SD CONFIDENCE LIMITS

Name:
    SD CONFIDENCE LIMITS
Type:
    Analysis Command
Purpose:
    Generates a confidence interval for the standard deviation.
Description:
    Given a sample of n observations with standard deviation s, the two-sided confidence interval for the standard deviation is

      \( \mbox{lower confidence limit} = s \sqrt{\frac{n-1}{\chi^{2}_{(1-\alpha/2;n-1)}}} \)

      \( \mbox{upper confidence limit} = s \sqrt{\frac{n-1}{\chi^{2}_{(\alpha/2;n-1)}}} \)

    with \( \chi^{2} \) denoting the percent point function of the chi-square distribution. In these formulas, \( \alpha \) is less than 0.5 (i.e., for a 95% confidence interval, we are using \( \alpha \) = 0.05).
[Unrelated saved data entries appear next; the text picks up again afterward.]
Si 5.767 1.824 12.418
Si 9.609 1.83 12.423
Si 13.453 1.824 12.413
Si 1.918 5.858 12.42
Si 5.768 5.879 12.437
Si 9.615 5.875 12.441
Si 13.455 5.864 12.414
Si 1.911 9.502 12.394
Si 13.454 9.526 12.404
Si 9.749 13.382 12.39
Si 1.922 28.947 12.398
Si 5.765 28.932 12.407
Si 9.61 28.947 12.398
Si 13.453 28.931 12.407
Si 5.757 13.47 12.493
Si 5.77 17.278 12.531
Si 13.439 17.275 12.519
Si 5.768 21.128 12.525
Si 13.449 21.13 12.522
Si 5.766 24.946 12.499
Si 13.45 24.947 12.499
Si 13.352 13.481 12.557
Si 7.697 8.965 13.368
Si -0.001 1.209 13.63
Si 3.843 1.209 13.632
Si 7.687 1.205 13.634
Si 11.534 1.209 13.631
Si 3.837 6.49 13.637
Si 11.543 6.493 13.642
Si 15.372 6.485 13.635
Si 3.835 8.899 13.616
Si 11.54 8.907 13.63
Si 15.369 8.897 13.628
Si 0 29.547 13.623
Si 3.843 29.547 13.623
Si 7.688 29.544 13.624
Si 11.531 29.547 13.624
Si 7.692 6.529 13.657
Si 7.794 13.387 13.703
Si 0.029 13.471 13.751
Si 3.76 13.471 13.766
Si 7.808 17.223 13.764
Si 11.416 17.233 13.774
Si 0.101 17.286 13.756
Si 3.73 17.285 13.759
Si 0.108 21.129 13.76
Si 3.732 21.128 13.761
Si 7.801 21.09 13.765
Si 11.419 21.108 13.766
Si 0.07 24.95 13.77
Si 3.772 24.949 13.77
Si 7.758 24.926 13.774
Si 11.458 24.939 13.775
Si 11.467 13.169 13.978
H 3.746 12.248 14.63
H 0.089 12.259 14.63
H 0.086 26.167 14.642
H 3.758 26.166 14.642
H 7.679 10.046 14.701
H 7.774 26.131 14.663
H 11.442 26.154 14.65
Si 10.871 15.25 14.943
H 3.846 1.739 15.028
H 7.684 1.736 15.03
H 11.536 1.739 15.028
H 15.371 1.739 15.026
H 3.848 5.977 15.039
H 11.535 5.961 15.037
H 15.373 5.954 15.031
H 0.011 9.423 15.024
H 3.879 9.452 15.002
H 11.478 9.454 15.015
Si 8.459 15.29 14.987
Si 0.702 15.369 14.985
Si 3.115 15.378 14.995
Si 0.714 19.205 14.975
Si 3.122 19.206 14.977
Si 8.414 19.156 14.983
Si 10.821 19.17 14.974
Si 0.715 23.039 14.994
Si 3.126 23.039 14.995
Si 8.404 23.009 14.995
Si 10.815 23.022 14.995
H 0.008 29.019 15.019
H 3.836 29.02 15.019
H 7.695 29.015 15.02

    The one-sided lower confidence limit is

      \( \mbox{lower confidence limit} = s \sqrt{\frac{n-1}{\chi^{2}_{(1-\alpha;n-1)}}} \)

    The one-sided upper confidence limit is

      \( \mbox{upper confidence limit} = s \sqrt{\frac{n-1}{\chi^{2}_{(\alpha;n-1)}}} \)

    This confidence interval is based on the assumption that the underlying data is approximately normally distributed. The confidence interval for the standard deviation is highly sensitive to non-normality in the data. It is recommended that the original data be tested for normality before using these normal based intervals. If the data is not approximately normal, an alternative is to use the command

      BOOTSTRAP STANDARD DEVIATION PLOT Y
Syntax 1:
    <LOWER/UPPER> SD CONFIDENCE LIMITS <y>
                            <SUBSET/EXCEPT/FOR qualification>
    where <y> is the response variable;
    and where the <SUBSET/EXCEPT/FOR qualification> is optional.

    If LOWER is specified, a one-sided lower confidence limit is returned. If UPPER is specified, a one-sided upper confidence limit is returned. If neither is specified, a two-sided limit is returned.

    This syntax supports matrix arguments for the response variable.

Syntax 2:
    MULTIPLE <LOWER/UPPER> SD CONFIDENCE LIMITS <y1> ... <yk>
                            <SUBSET/EXCEPT/FOR qualification>
    where <y1> .... <yk> is a list of 1 to 30 response variables;
    and where the <SUBSET/EXCEPT/FOR qualification> is optional.

    This syntax will generate a confidence interval for each of the response variables. The word MULTIPLOT is optional. That is,

      MULTIPLE SD CONFIDENCE LIMITS Y1 Y2 Y3

    is equivalent to

      SD CONFIDENCE LIMITS Y1 Y2 Y3

    If LOWER is specified, a one-sided lower confidence limit is returned. If UPPER is specified, a one-sided upper confidence limit is returned. If neither is specified, a two-sided limit is returned.

    This syntax supports matrix arguments for the response variables.

Syntax 3:
    REPLICATED <LOWER/UPPER> SD CONFIDENCE LIMITS <y> <x1> ... <xk>
                            <SUBSET/EXCEPT/FOR qualification>
    where <y> is the response variable;
                <x1> .... <xk> is a list of 1 to 6 group-id variables;
    and where the <SUBSET/EXCEPT/FOR qualification> is optional.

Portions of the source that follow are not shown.